Chapter 5: Link Layer
Pros and Cons of Routers
Pros: - Firewall protection for added security - Optimal routing Cons: - Not plug-and-play - Larger processor time since frames have to be processed up to layer 3 (network layer)
Random Access Protocol and name some examples
A transmitting node will have a complete throughput of R bps and when there is collision, each node will independently choose a random delay to resend the frame until the frame is properly received without collision. Slotted ALOHA
Bob tries to connect his laptop to the school's internet. Describe each step thoroughly.

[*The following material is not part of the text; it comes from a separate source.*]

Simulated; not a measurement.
{"formula": "Cs3NaIn2Br6", "space_group": "C2/m", "property": "refractive index and optical absorption", "method": {"name": "r²SCAN+rVV10 by independent particles, moved to HSE06's gap, without excitons, local fields, phonons or spin–orbit coupling", "program": "dft", "known_error": "In our tests on 54 crystals with direct gaps over 1.2 eV, it missed the refractive index measured below the gap by 3% on average, while Abbe numbers were about a quarter too high, and absorption near the edge was often only half the measured."}, "notes": ["The onsets share the error of HSE06's gap. In our tests on 31 oxides and halides of Zn, Cd, Ga, In, Ge, Sn or Sb, HSE06's gap was nearly always narrower than the measured one, by 0.55 eV on average.", "Coordinates of k are in the reciprocal axes of the conventional cell.", "The remaining notes are on the crystal's structure and ground state.", "The gap of a halide in r²SCAN+rVV10 is typically 25 to 35% too narrow, by our tests."], "structure": {"cell": {"a": 8.365, "b": 14.321, "c": 8.236, "beta": 109.46}, "sites": [["Cs", "2a", 0, 0, 0], ["Cs", "4g", 0, 0.3231, 0], ["Na", "2d", 0, 0.5, 0.5], ["In", "4h", 0, 0.1637, 0.5], ["Br", "4i", 0.2618, 0, 0.7229], ["Br", "8j", 0.2244, 0.3438, 0.7079]], "relaxed_in": "r²SCAN+rVV10", "starting_structure": "a calculated one from the Alexandria database"}, "values": {"refractive_index_at_long_wavelengths": 1.86, "electronic_permittivity": 3.46, "refractive_index_at_589_nm": 1.93, "refractive_index_at_589_nm_by_polarisation": {"nearly perpendicular to the ab plane": 1.92, "along b": 1.93, "at 3° from a": 1.94}, "birefringence_at_long_wavelengths": 0.023, "birefringence_at_589_nm": 0.019, "abbe_number": 17, "onset_of_direct_absorption_at_1_per_μm_eV": 3.77, "onset_above_band_gap_eV": 0.35, "onset_of_direct_absorption_at_10_per_μm_eV": 4.06, "direct_absorption_at_589_nm_per_μm": 0, "efficiency_of_an_ideal_solar_cell_0.5_μm_thick_by_direct_absorption_percent": 0.3}, "ground_state": {"method": "r²SCAN+rVV10", "program": "dft", "energy_above_hull_meV_per_atom": 85, "magnetic_order": "none"}, "notes_on_the_results": {"notes": ["Every transition is moved up by 0.55 eV, which makes the least direct gap 3.43 eV, as in HSE06. That is also its band gap, to within 0.02 eV.", "The transition across r²SCAN+rVV10's least direct gap, at the zone-boundary point k = (0, 0, 0.5), is forbidden or nearly so: its Kane energy 2|p|²/m is under 0.01 eV. The first transition at that point whose mean Kane energy is 1 eV or more lies 0.29 eV higher.", "Direct absorption that is under 1 per μm, but can still matter in a thick piece, begins at the least direct gap of 3.43 eV.", "Some polarisation reaches 1 per μm at 3.73 eV, and at 3.99 eV all of them do, a spread of 0.27 eV. The first polarisation lies perpendicular to the ab plane and the last along a, 88° apart.", "Up to 10 eV, the mean ε₂, smoothed by 0.1 eV, has peaks of 1.9 at 4.2 eV, 5.4 at 5.8 eV and 3.8 at 6.8 eV."]}, "run_times": {"this_property": ["HSE06 single point with band energies (12 atoms, 3×3×3 k-mesh, bands at 6 k-points): 22 s on 16 vCPUs (AMD EPYC).", "r²SCAN+rVV10 single point with independent-particle optics (12 atoms, 36 k-points, 130 bands, k·p interpolation between the k-points): 45 s on 4 vCPUs (AMD EPYC).", "r²SCAN+rVV10 single point with independent-particle optics (12 atoms, 36 k-points, 1 k-point for the optics, 31 empty bands): 50 s on 4 vCPUs (Intel Xeon).", "Together these used 12 vCPU-minutes."]}}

1. Bob's laptop creates a DHCP request message, puts the message in a UDP segment, then the segment is placed in an IP datagram with broadcast address 255.255.255.255 and source IP address 0.0.0.0 since his laptop has not obtained an IP address yet. 2. DHCP message is placed in an Ethernet frame with destination MAC address of FF:FF:FF:FF:FF:FF which is broadcasted to all devices connected to the switch. 3.Router receives Ethernet frame and extracts the IP datagram from the frame. The datagram is then processed to the upper layer protocols up to UDP where the DHCP server should now have the DHCP request message. 4. DHCP server creates DHCP ACK message which is put into a UDP segment, into a IP datagram, then into a frame. 5. Ethernet frame is sent from router to a switch. The switch is self-learning and konws to forward the frame to the output port towards Bob's laptop 6. Bob's laptop receives the DHCP ACK message by extracting it from all of its encapsulation and his DHCP client updates the forwarding table and the network settings are initialized.
Describe the process of a switch table
1. If a frame arrives at the switch from some source address and some interface and there is no entry on the table, the switch broadcasts the frame and adds a new entry on the table 2. If a frame arrives at the switch and there is an entry with the same source address and same interface, the switch filters it out and discards the frame 3. If a frame arrives at a switch and there is an entry with the same source address and different interface, the switch forwards the frame.
Advantages of Taking-Turns Protocol
1. If one node is active (aka ready to transmit), that node will have maximum throughput of R bps 2. If multiple nodes are active, each node will have R/M bps where M is the number of active nodes.
Characteristics of Multiple Access Protocol
1. If there is only 1 node, throughput is R bps 2. If there are M nodes, the average throughput of each node will be R/M bps 3. Decentralized, so no single point of failure 4. Simple and inexpensive
Switch Table contains...
1. MAC Address of the frame's source address field (aka address of sender adapter) 2. Interface from where the frame came from 3. Time when entry was placed on the table These tables have self-learning where table is updated dynamically.
Two Important Rules of Networking Protocols
Carrier Sensing: "Listen before speaking" or a node that listens to a channel before transmitting. If another node is transmitting, the current node waits its turn before transmitting. Collision Detection: "If someone starts talking at the same time, stop talking" If node is transmitting an interfering frame, it stops transferring and waits a random amount of time before attempt retransmission.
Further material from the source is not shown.